The city is proposing to build a hydropower plant that would take up to 52 cubic feet per second (cfs) of water from Castle and Maroon creeks. The project has a budget of $10.5 million, of which $6.9 million has been spent, according to city officials.
The city was pressured to pull its original application for the project due to process concerns, and a group of homeowners along the creeks are suing the city, claiming that its water rights for the project are abandoned.
Tom Hirsch, a homeowner along Castle Creek who has become involved in the project, said there needs to be a thorough analysis of the project’s impacts on the stretch of wetlands on lower Maroon Creek. Water taken from Maroon Creek for the hydro plant would never be returned to that stream, and instead would go back to Castle Creek.
Hirsch also emphasized that stream health monitoring, which the city has committed to do for 10 years, must go on longer, as any potential harmful impacts from the project aren’t likely to show themselves right away, he said.
“We may learn later that there are impacts that we haven’t studied,” he said.
Tuesday’s meeting followed a field trip with FERC officials and about 25 others to five sites associated with the city’s proposal: the diversion facilities on Castle and Maroon creeks, where the city takes its water for consumptive and hydro power purposes; the existing Maroon Creek hydro facility; the water treatment plant at Thomas Reservoir; and the site of the proposed new hydro plant under the Castle Creek bridge.
At the Castle Creek diversion dam, Kerry Sundeen, the city’s hydrology consultant, said the stream was running at about 39 cfs Tuesday morning above the city’s water intake and at 32 cfs below, and that just over 6 cfs was being diverted to the city’s water treatment plant.
The city is proposing a “slow start” for the hydro plant, where the plant would be operated at 66 percent of its full capacity for the first few years in order to better study its impacts on the stream.

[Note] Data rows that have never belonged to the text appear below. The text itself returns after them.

A fitted model's guesses (not first-principles results).

[an ML model of a dielectric-dependent hybrid+SOC] Y₀.₅La₀.₅ScO₃–SrZrO₃ heterointerface, (001) orientation, at the in-plane lattice constant of SrTiO₃ (remark: this method failed a lab check): barrier height for holes going from La₀.₅Y₀.₅ScO₃ to SrZrO₃ = 0.55 eV
[an ML model of a dielectric-dependent hybrid+SOC] β-Ga₁.₂₅Al₀.₇₅O₃–β-Al₁.₂₅In₀.₅Ga₀.₂₅O₃ heterointerface, (001) orientation, at the in-plane lattice constant of β-AlGaO₃ (remark: this method failed a lab check): barrier height for holes going from β-Al₀.₇₅Ga₁.₂₅O₃ to β-Al₁.₂₅In₀.₅Ga₀.₂₅O₃ = -0.08 eV
[an ML model of a dielectric-dependent hybrid+SOC] BaHf0.75Ti0.25O3/Ca0.5Pb0.5HfO3 on Ba0.5Pb0.5SnO3(001) (remark: this method failed a lab check): barrier height for holes going from BaHf₀.₇₅Ti₀.₂₅O₃ to Ca₀.₅Pb₀.₅HfO₃ = -1.10 eV
[an ML model of a dielectric-dependent hybrid+SOC] BiScO₃–LaLuO₃ heterointerface, (001) orientation, at the in-plane lattice constant of Ba₀.₅Pb₀.₅Zr₀.₅Sn₀.₅O₃ (remark: this method failed a lab check): barrier height for holes going from BiScO₃ to LaLuO₃ = 0.32 eV
[an ML model of a dielectric-dependent hybrid+SOC] Pb₀.₅Sr₀.₅HfO₃–Pb₀.₅Ca₀.₅HfO₃ heterointerface, (001) orientation, at the in-plane lattice constant of SrHf₀.₇₅Ti₀.₂₅O₃ (remark: this method failed a lab check): barrier height for holes going from Sr₀.₅Pb₀.₅HfO₃ to Ca₀.₅Pb₀.₅HfO₃ = -0.19 eV
[an ML model of a dielectric-dependent hybrid+SOC] β-In₀.₅Al₀.₅GaO₃–β-Ga₀.₅Al₁.₅O₃ heterointerface, (2̄01) orientation, at the in-plane lattice constant of β-Ga₂O₃ (remark: this method failed a lab check): barrier height for holes going from β-Al₀.₅In₀.₅GaO₃ to β-Al₁.₅Ga₀.₅O₃ = 0.77 eV
[an ML model of a dielectric-dependent hybrid+SOC] CaTiO₃–LaIn₀.₅Sc₀.₅O₃ heterointerface, (001) orientation, at the in-plane lattice constant of NdGaO₃ (remark: this method failed a lab check): barrier height for holes going from CaTiO₃ to LaSc₀.₅In₀.₅O₃ = -0.02 eV
[an ML model of a dielectric-dependent hybrid+SOC] SrZrO3/PbTiO3 on CaTiO3(001) (remark: this method failed a lab check): barrier height for holes going from SrZrO₃ to PbTiO₃ = -1.65 eV
[an ML model of a dielectric-dependent hybrid+SOC] β-Al₀.₅In₀.₂₅Ga₁.₂₅O₃–β-AlGa₀.₅In₀.₅O₃ heterointerface, (2̄01) orientation, at the in-plane lattice constant of β-Ga₂O₃ (remark: this method failed a lab check): barrier height for holes going from β-Al₀.₅In₀.₂₅Ga₁.₂₅O₃ to β-AlIn₀.₅Ga₀.₅O₃ = -0.08 eV
[an ML model of a dielectric-dependent hybrid+SOC] β-In₀.₅Al₁.₅O₃–β-AlGa₀.₇₅In₀.₂₅O₃ heterointerface, (2̄01) orientation, at the in-plane lattice constant of β-Al₀.₂₅Ga₁.₇₅O₃ (remark: this method failed a lab check): barrier height for holes going from β-Al₁.₅In₀.₅O₃ to β-AlIn₀.₂₅Ga₀.₇₅O₃ = 0.02 eV
[an ML model of a dielectric-dependent hybrid+SOC] La0.5Bi0.5Al0.5Lu0.5O3/K0.5Ag0.5Ta0.25Nb0.75O3 on LaScO3(001) (remark: this method failed a lab check): barrier height for holes going from La₀.₅Bi₀.₅Al₀.₅Lu₀.₅O₃ to K₀.₅Ag₀.₅Ta₀.₂₅Nb₀.₇₅O₃ = 0.35 eV
[an ML model of a dielectric-dependent hybrid+SOC] PbHf0.75Ti0.25O3/SrSn0.25Ti0.75O3 on BiScO3(001) (remark: this method failed a lab check): barrier height for holes going from PbHf₀.₇₅Ti₀.₂₅O₃ to SrSn₀.₂₅Ti₀.₇₅O₃ = 0.82 eV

{"formula": "Al₃Ag₁₃(010) surface", "sg": "Amm2", "xc": "ML-r²SCAN", "surface energy [J/m2]": 1.00}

Estimates from a network trained on simulations.

Calculations on AlNi₅Pb₂S₄ in P4/mmm with ML-r2SCAN yield a Q_LSP (−ε′/ε″) at 633 nm of 0.02.

Calculations on TiHf5C5 in C2/m with ML-r2SCAN yield a Q_LSP (−ε′/ε″) at 633 nm of 0.00.

With ML-r2SCAN, we obtain for RhAg2Ga8 in C2/m a Q_LSP (−ε′/ε″) at 633 nm of 0.42.

Calculations on Y₂Rh₄In₃ in Cmce with ML-r2SCAN yield a Q_LSP (−ε′/ε″) at 633 nm of 0.17.

With ML-r2SCAN, we obtain for ScZrPdCu in F-43m a Q_LSP (−ε′/ε″) at 633 nm of 0.54.

Calculations on Sn₂RhSi in P-3m1 with ML-r2SCAN yield a Q_LSP (−ε′/ε″) at 633 nm of 0.20.

With ML-r2SCAN, we obtain for Sr₆AlGa₆Ag₆ in Amm2 a Q_LSP (−ε′/ε″) at 633 nm of 0.41.

With ML-r2SCAN, we obtain for Zr₁₈Be₂ZnSi₄Sb₂ in P-62m a Q_LSP (−ε′/ε″) at 633 nm of 0.05.

Calculations on Ca8LaAu2 in C2/m with ML-r2SCAN yield a Q_LSP (−ε′/ε″) at 633 nm of 0.97.

Calculations on Zr₄PdZn in I422 with ML-r2SCAN yield a Q_LSP (−ε′/ε″) at 633 nm of 0.46.

With ML-r2SCAN, we obtain for CaRhAuSi₂ in I-4m2 a Q_LSP (−ε′/ε″) at 633 nm of 0.68.

Calculations on Cr4Al11 in P-1 with ML-r2SCAN yield a Q_LSP (−ε′/ε″) at 633 nm of 0.00.

Calculations on Sc₂AgAu₉ in P4/mmm with ML-r2SCAN yield a Q_LSP (−ε′/ε″) at 633 nm of 0.46.

Calculations on SrCrIn₂Sn in I4mm with ML-r2SCAN yield a Q_LSP (−ε′/ε″) at 633 nm of 0.05.

With ML-r2SCAN, we obtain for Y₄CuPt₂Au in P4mm a Q_LSP (−ε′/ε″) at 633 nm of 0.48.

Calculations on Mg₄Ga₅In in P4/mmm with ML-r2SCAN yield a Q_LSP (−ε′/ε″) at 633 nm of 1.62.

With ML-r2SCAN, we obtain for Mg₄CoN₂ in P6/mmm a Q_LSP (−ε′/ε″) at 633 nm of 0.04.

Calculations on SrNiRuAl in F-43m with ML-r2SCAN yield a Q_LSP (−ε′/ε″) at 633 nm of 0.34.

With ML-r2SCAN, we obtain for MnIrPdAl in I-4m2 a Q_LSP (−ε′/ε″) at 633 nm of 0.03.

With ML-r2SCAN, we obtain for Au₄Cu₃ in R-3 a Q_LSP (−ε′/ε″) at 633 nm of 1.52.

With ML-r2SCAN, we obtain for ScMn6Co3PtPb3 in Imm2 a Q_LSP (−ε′/ε″) at 633 nm of 0.01.

With ML-r2SCAN, we obtain for Hf₂MgPt₄Sb₃ in Pm a Q_LSP (−ε′/ε″) at 633 nm of 0.02.

Calculations on Ti₈PtCu₃ in P4/mmm with ML-r2SCAN yield a Q_LSP (−ε′/ε″) at 633 nm of 0.07.

Calculations on Rh₄Al₅Sn in P4/mmm with ML-r2SCAN yield a Q_LSP (−ε′/ε″) at 633 nm of 0.33.

Calculations on LaPd₅Ga₂ in Immm with ML-r2SCAN yield a Q_LSP (−ε′/ε″) at 633 nm of 0.12.

With ML-r2SCAN, we obtain for Pt₈Au₃ in C2/m a Q_LSP (−ε′/ε″) at 633 nm of 0.89.

Calculations on MnLaLi₄Ga₂ in P-6m2 with ML-r2SCAN yield a Q_LSP (−ε′/ε″) at 633 nm of 0.21.

Calculations on Ba₈Mg₃GaSn₁₂Pt₁₆ in R3m with ML-r2SCAN yield a Q_LSP (−ε′/ε″) at 633 nm of 0.40.

Calculations on Pd₂MgH in P4/mmm with ML-r2SCAN yield a Q_LSP (−ε′/ε″) at 633 nm of 0.41.

With ML-r2SCAN, we obtain for Bi2Pd14Po9 in I4/m a Q_LSP (−ε′/ε″) at 633 nm of 0.50.

With ML-r2SCAN, we obtain for Ce₁₂Si₂Pt₂SeS₁₀ in C2/m a Q_LSP (−ε′/ε″) at 633 nm of 0.00.

Calculations on Mg₄Ni₂In₅ in P2/m with ML-r2SCAN yield a Q_LSP (−ε′/ε″) at 633 nm of 1.02.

Formula, Space group, System, Theory, Result
V₂Mo₃Nb, Cmcm, -, ML-r²SCAN, enthalpy of formation -0.09 eV atom⁻¹
La2Mn8InSn, P-4m2, (100) surface, ML-r²SCAN, surface energy 1.20 J m-2
CuUBr₂Cl₄, C2, -, ML-HSE06, estimated E_gap 2.02 eV
ZrTaZnAgRu₇, P6/mmm, -, ML-r²SCAN, B0 227 GPa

formula	method	remark	threshold-voltage change (ΔV<sub>TH</sub>) [V]
a-SiO<sub>2</sub>/a-HfO<sub>2</sub> (oxide layer: 75% Ra + 25% Y)	ML-DFT-r2SCAN	a learned potential made the glass; this method failed a lab check; the HfO2 is largely crystalline	-0.97
a-SiO<sub>2</sub>/a-HfO<sub>2</sub> (oxide layer: 75% Sc + 25% Po)	ML-DFT-r2SCAN	a learned potential made the glass; this method failed a lab check; the HfO2 is largely crystalline	-0.56
a-SiO<sub>2</sub>/a-HfO<sub>2</sub> (oxide layer: 75% Yb + 25% Al)	ML-DFT-r2SCAN	a learned potential made the glass; this method failed a lab check; the HfO2 is largely crystalline	-0.19
a-SiO<sub>2</sub>/a-HfO<sub>2</sub> (oxide layer: 50% La + 50% Sn)	ML-DFT-r2SCAN	a learned potential made the glass; this method failed a lab check; the HfO2 is largely crystalline	-0.37
amorphous SiO2/HfO2 with an oxide layer of 75% Al and 25% Ba	ML-DFT-r2SCAN	a learned potential made the glass; this method failed a lab check; the HfO2 is largely crystalline	-0.40
amorphous SiO2/HfO2 with an oxide layer of 50% Rb and 50% Tb	ML-DFT-r2SCAN	a learned potential made the glass; this method failed a lab check; the HfO2 is largely crystalline	-1.21
a-SiO<sub>2</sub>/a-HfO<sub>2</sub> (oxide layer: 75% Ce + 25% V)	ML-DFT-r2SCAN	a learned potential made the glass; this method failed a lab check; the HfO2 is largely crystalline	-0.47
a-SiO<sub>2</sub>/a-HfO<sub>2</sub> (oxide layer: 75% Dy + 25% Hg)	ML-DFT-r2SCAN	a learned potential made the glass; this method failed a lab check; the HfO2 is largely crystalline	-0.66
a-SiO<sub>2</sub>/a-HfO<sub>2</sub> (oxide layer: 75% Ti + 25% Rb)	ML-DFT-r2SCAN	a learned potential made the glass; this method failed a lab check; the HfO2 is largely crystalline	-0.69
amorphous SiO2/HfO2 with an oxide layer of 75% Ce and 25% Dy	ML-DFT-r2SCAN	a learned potential made the glass; this method failed a lab check; the HfO2 is largely crystalline	-0.46
amorphous SiO2/HfO2 with an oxide layer of 75% Cs and 25% Bi	ML-DFT-r2SCAN	a learned potential made the glass; this method failed a lab check; the HfO2 is largely crystalline	-1.95
amorphous SiO2/HfO2 with an oxide layer of 75% Rb and 25% U	ML-DFT-r2SCAN	a learned potential made the glass; this method failed a lab check; the HfO2 is largely crystalline	-1.34
a-SiO<sub>2</sub>/a-HfO<sub>2</sub> (oxide layer: 75% Ac + 25% Ag)	ML-DFT-r2SCAN	a learned potential made the glass; this method failed a lab check; the HfO2 is largely crystalline	-0.80
a-SiO<sub>2</sub>/a-HfO<sub>2</sub> (oxide layer: 75% Y + 25% Al)	ML-DFT-r2SCAN	a learned potential made the glass; this method failed a lab check; the HfO2 is largely crystalline	-0.29
SiO<sub>2</sub>/HfO<sub>2</sub> (amorphous, dipole layer: V oxide, cation dose: 10.9×10¹⁴/cm²)	ML-DFT-r2SCAN	a learned potential made the glass; this method failed a lab check; the HfO2 is largely crystalline	-0.23
a-SiO<sub>2</sub>/a-HfO<sub>2</sub> (oxide layer: 50% Ga + 50% P)	ML-DFT-r2SCAN	a learned potential made the glass; this method failed a lab check; the HfO2 is largely crystalline	-0.16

Compound; Space group; System; Functional; Remark; Transition level above valence band (0/-1) [eV]
titanium(IV) oxide (TiO2); P42/mnm; titanium-site platinum; ML-r2SCAN with HSE06 band edges; further charges may be stable; 2.8
BaZnF4; Cmc21; O on F's site; ML-r2SCAN with HSE06 band edges; further charges may be stable; 2.9
CuPo2SbS3; Pca21; Po on Sb's site; ML-HSE06; further charges may be stable; 0.6
CsLiZrS3; Cmcm; sulfur-site nitrogen; ML-DD-RSH-CAM; further charges may be stable; 0.9
Ga2AsP; P-4m2; Se on P's site; ML-HSE06; further charges may be stable; 1.9
B-type thulium sesquioxide; -; oxygen-site tellurium; ML-HSE06; "further charges may be stable; 4f levels left out"; 5.0
BiInSe3; Pnma; bismuth-site lead; ML-HSE06; further charges may be stable; 0.2
KMgF3; Pm-3m; Li on Mg's site; ML-r2SCAN with HSE06 band edges; further charges may be stable; 2.5
Ag2Al2Te3S; C2; tellurium-site nitrogen; ML-HSE06; further charges may be stable; 0.1
lutetium orthotantalate (LuTaO4); C2/c; oxygen-site iodine; ML-r2SCAN with HSE06 band edges; further charges may be stable; 4.7
Mg2ZnS3; Cc; sulfur-site fluorine; ML-r2SCAN with HSE06 band edges; further charges may be stable; 3.3
BeSiP2; I-42d; P vacancy; ML-DD-RSH-CAM; further charges may be stable; 1.7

CsSbAl2O6 (Cc); ML-r²SCAN (remark: without LO-TO splitting); maximum zone-center phonon frequency (no LO-TO splitting): 906 cm^-1
Sc6O11 (P1, no. 1); ML-r²SCAN+U, with HSE06's ε∞; static dielectric constant: 17
non-crystalline silver-sulfur (21 at.% Ag and 79 at.% S); ML-r²SCAN with HSE06's shift (remark: a learned potential made the glass; this method failed a lab check); predicted optical gap E_opt from Tauc extrapolation: 1.2 eV
Sr2Mn2Zn2As (C2/m, no. 12); ML-r²SCAN; ΔH_f: -0.4 eV/atom
AuSn on top of β-Ga2O3(-201); ML-r²SCAN with HSE06 band edges (remark: this method failed a lab check); Schottky barrier Φ_n: 0.6 eV
CaZr4S8 (R-3m, no. 166); ML-r²SCAN; bulk elastic modulus: 46 GPa
Bi2AsPd3Se4O2 (R-3m, no. 166); ML-r²SCAN+rVV10, from the Fermi surface; average Drude plasma frequency: 2.6 eV
Ti21Ge11 (Amm2), (031) surface; ML-r²SCAN; E_surf: 2.0 J m-2
Ti4Ru2Pt3 (Cmmm, no. 65), neutral Ru-site vacancy, Ru-rich limit; ML-r²SCAN; formation energy: 1.8 eV
Ba4Mn2NbSbO11F(010) (Cmc21, no. 36); ML-r²SCAN; ionization potential (IP): 2.8 eV
Mn2Fe11Ga3 (P4/mmm, no. 123); ML-r²SCAN; bulk elastic modulus: 139 GPa
CaMg2 on top of 6H-SiC(0001); ML-r²SCAN; areal energy density of the interface: 1.3 J m-2
Mg-terminated cubic perovskite-structured KMgF3(001)/Ir(001) interface; ML-r²SCAN+rVV10 with HSE06 band edges; Schottky barrier Φ_n: 5.4 eV
Bi2MoO4(TeO3)2 (C2/c, no. 15); ML-r²SCAN and r²SCAN+rVV10; static dielectric constant: 27
amorphous CaMgO2 on Si3Ge; ML-r²SCAN with hybrid band edges (remark: a learned potential made the glass; this method failed a lab check); electron tunneling barrier: 1.6 eV
Mo2N on top of c-BN(110); ML-r²SCAN with HSE06 band edges (remark: this method failed a lab check); Schottky barrier Φ_n: 3.3 eV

A fitted model's guesses for materials that may not exist (not calculations).

We ran ML-r2SCAN+rVV10 on a-Ge62Te16Se22 (at.%) (remark: a learned potential made the glass) and found that its density is 5.14 g/cm³. We ran ML-r2SCAN+rVV10 on a-SiO2–Y2O3–B2O3 (83 mol% SiO2, 8.8 mol% Y2O3, 8.2 mol% B2O3) (remark: a learned potential made the glass) and found that its density is 2.66 g/cm³. When amorphous Si76Sb24 oxide is calculated with ML-r2SCAN+rVV10 (remark: a learned potential made the glass), the density is 3.03 g/cm³. When amorphous Al oxynitride with 42% N is calculated with ML-r2SCAN+rVV10 (remark: a learned potential made the glass), the density is 3.08 g/cm³.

Learned estimates of DFT results for real and hypothetical materials.

At the ML-DD-RSH-CAM with spin-orbit coupling level, rhombohedral NbZrCdAgO6 (space group No. 146) shows a predicted E_gap of 4.68 eV.
At the ML-HSE06 level, orthorhombic ordered Cd0.5Zn0.5Se (space group No. 33) shows a predicted E_gap of 1.97 eV.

CaTa<sub>3</sub>As<sub>4</sub>Ru<sub>8</sub> [P-6m2] / ML-r2SCAN / imaginary part of the interband dielectric function at 3 eV 22.4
Approximate values from a learned model for real and hypothetical materials (not simulated directly):

tetragonal calcium nickel vanadium oxide Ca5Ni4V6O24 (space group I4122); ML-r2SCAN+U and HSE06; largest shear d 1.0 pC/N
CaBe2O3 (space group Cc); ML-r2SCAN meta-GGA; largest shear d 10 pC/N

Under the “slow start,” the city would not allow hydro diversions to drop the water level in the creeks to below the 25th percentile of average stream flows taken during a 25-year study period, Sundeen said.
For April 10, a 25th percentile stream flow at the Castle Creek diversion would be 25 cfs, Sundeen said, meaning that if the plant was up and running that day, the city could divert an additional 7 cfs for hydropower under the slow start.